These yummy, beautiful crepes can be served as an appetizer, a beautiful side dish or main course for a light meal. Have you ever wrapped asparagus in slices of ham? This is similar, only better. I love the flavor of Prosciutto, don’t you? Anything wrapped in Prosciutto is great. Prosciutto adds that salty and flavorful kick. In the summer, I adore Prosciutto wrapped slices of melon. As for vegetables, asparagus is the perfect pairing with thin slices of Prosciutto. I know, asparagus is hardly a winter crop, but then that’s the beauty of foods grown ’round the world – with the exception of your local farmer’s markets, the mega stores have fresh asparagus even in winter. Some farmers grown asparagus in mini-tunnels, increasing the harvest time from spring to nearly year round. This type of farming is especially prominent in England, where the harvest season is from February to November. Not bad for a typical “spring” crop.
I love goat cheese, although I will admit finding Cheddar Cheese made with goat milk can be a challenge. Check out the cheese selection at Whole Foods or Trader Joe’s. (Hint: Cheddar Cheese made from goat’s milk is creamy and white). I am a huge fan of goat cheese – and blends made from goat and sheep’s milk. Truth be told, I love all cheeses. While some people will snack on chips and what have you, I’ll take chunks of cheese any day. Cheese on crackers, cheese on vegetable sticks, big hunks of cheese all on its own – yum!
Asparagus, Prosciutto and Goat Cheese Crepes
1 cup All-purpose flour
1/4 tsp Salt
1 1/4 cup Milk
3 tbsp Melted butter
In blender, combine flour, salt, eggs, milk and 2 tablespoons of the butter; pulse until well blended and smooth. Cover and refrigerate for 1 hour.

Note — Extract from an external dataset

Estimates from a network trained on simulations for real and hypothetical materials (not simulated directly)

Calculations on RbTaTeBr$_4$ (No. 5) with ML-r²SCAN+rVV10 yield a CBM effective mass of 1.32 m_e. With ML-r2SCAN, we obtain for Li$_3$AsO$_4$ (No. 15) a compression modulus of 68 GPa. With ML-r2SCAN, we obtain for Mg and V on each other's sites in Mg3V2O8 (P-1) (charge: 0) an energy required to interchange two atoms on nearby lattice sites of 4.01 eV. With ML-r²SCAN on a learned potential's paths, we obtain for migration of the silver vacancy in Ag$_3$AsS$_4$ (No. 31) (ion charge: 1, path: the easiest) a migration energy barrier of 0.33 eV. Calculations on CaZrO3 (P4/mbm) with ML-r2SCAN yield an effective mass of holes of 1.63 m_e. Calculations on NaGaH$_4$ (No. 14) with ML-r2SCAN yield a CBM effective mass of 0.70 m_e. Calculations on amorphous Ag7Se84Te9 with ML-r²SCAN with HSE06's shift (remark: a learned potential made the glass; this method failed a lab check) yield an estimated optical band gap E$_g$ from the Tauc plot of 0.92 eV. Calculations on a Bi$_2$OS$_2$(001) [P4/nmm]/CaCrO$_4$(100) [I4$_1$/amd] heterostructure with ML-r²SCAN+rVV10 with HSE06 band edges yield a VBO (Bi$_2$OS$_2$ relative to CaCrO$_4$) of 2.81 eV. Calculations on Pnma NaMgF3(001) on P42/mnm GeO2(100) with ML-r²SCAN+rVV10 with HSE06 band edges yield a VBO (NaMgF$_3$ relative to GeO$_2$) of -2.85 eV. Calculations on the RbZrAsSe(11$\bar{2}$0) surface (No. 160) with ML-r²SCAN+rVV10 yield an ionization potential of 3.83 eV. With ML-r2SCAN, we obtain for NbSiBi$_2$Rh$_2$ (No. 13) a compression modulus of 73 GPa. With ML-r²SCAN+rVV10, we obtain for Al$_3$Zn$_5$Ga$_3$HgSe$_{15}$ (No. 8) an effective mass of holes of 0.98 m_e. Calculations on CoF2Np2O4Pb (Amm2) with ML-r²SCAN+rVV10 yield an effective mass of holes of 15.8 m_e. Calculations on the In$_{0.0625}$Al$_{0.6875}$Ga$_{0.25}$Sb/InGaAs (In content 75%) heterojunction, strained to InAs (001) with ML-HSE06 + spin-orbit coupling (remark: this method failed a lab check) yield a CBO (In$_{0.75}$Ga$_{0.25}$As relative to In$_{0.0625}$Al$_{0.6875}$Ga$_{0.25}$Sb) of -1.34 eV. With ML-r2SCAN, we obtain for VSe$_2$I$_2$ (No. 12) a shear modulus μ of 8.5 GPa. Calculations on glassy arsenic-antimony-selenium (7 at.% As, 21 at.% Sb and 72 at.% Se) with ML-r²SCAN+D3 (remark: a learned potential made the glass) yield an energy of formation per atom of -0.05 eV per atom. With ML-r²SCAN+rVV10, we obtain for glassy tin-tellurium (4 at.% Sn and 96 at.% Te) (remark: a learned potential made the glass) a Young's modulus of elasticity of 19.9 GPa. With an ML model of a dielectric-dependent hybrid + spin-orbit coupling, we obtain for the BaTiO$_3$/La$_{0.5}$Y$_{0.5}$ScO$_3$ heterojunction, strained to La$_{0.5}$Bi$_{0.5}$ScO$_3$ (001) (remark: this method failed a lab check) a VBO (BaTiO$_3$ relative to La$_{0.5}$Y$_{0.5}$ScO$_3$) of 0.34 eV. With ML-r²SCAN+rVV10, we obtain for Al$_3$Sc(111)/rock salt-type KBr(110) (remark: this method failed a lab check) a W$_{sep}$ of 0.38 J m-2. Calculations on Sr2HoMn3Ge4 (P-4m2) with ML-r2SCAN (remark: 4f levels left out) yield an estimated energy gap of 0.00 eV. Calculations on Cs2Hg3Se4 (P2/m) with ML-HSE06+D3 yield an estimated energy gap of 2.11 eV. Calculations on BeV$_2$O$_6$ (No. 5) with ML-r2SCAN yield an estimated energy gap of 3.04 eV. With ML-r2SCAN, we obtain for SbBiSe (P3m1) a compression modulus of 27.0 GPa. With ML-RPBE, we obtain for the HfRhSi(210) surface (No. 62) an energy of adsorption of CO (GGA-RPBE) of -1.41 eV.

Heat 8-inch Crepe pan or skillet over medium heat. Brush lightly with 1 teaspoon of the remaining butter.
Pour a scant 1/4 cup of the batter into the pan, swirling to coat; cook for 1 minute, or until golden.
Flip and cook 30 seconds. Transfer to plate. Repeat with remaining butter and batter. Set aside and keep warm in 200 degree oven until ready to use.
Goat Cheese Cheddar Sauce
2 Tablespoons Butter
2 Tablespoons Flour
2 cups Milk
1 cup Shredded Goat cheese – Cheddar
In saucepan, melt butter over medium high heat. Stir in flour and cook until it makes a thick paste, about 2 minutes.
Slowly whisk in milk and bring to boil, lower heat and cook until sauce is thickened, about 15 minutes. Whisk in cheese until sauce is smooth. Thin with extra milk if desired.
Asparagus and Prosciutto Filling
36 Asparagus Spears, stemmed
12 slices Prosciutto
1/4 cup Fresh Chives, chopped
Fresh cracked pepper (to taste)
In large saucepan of boiling, salted water, blanch asparagus until tender crisp, about 2 minutes.
Drain and transfer to plate.
Fill each crepe with a slice of prosciutto and 3 asparagus spears. Roll up and serve topped with warm sauce.
Sprinkle with chives and fresh cracked pepper. Serve with a slice of lemon, if desired.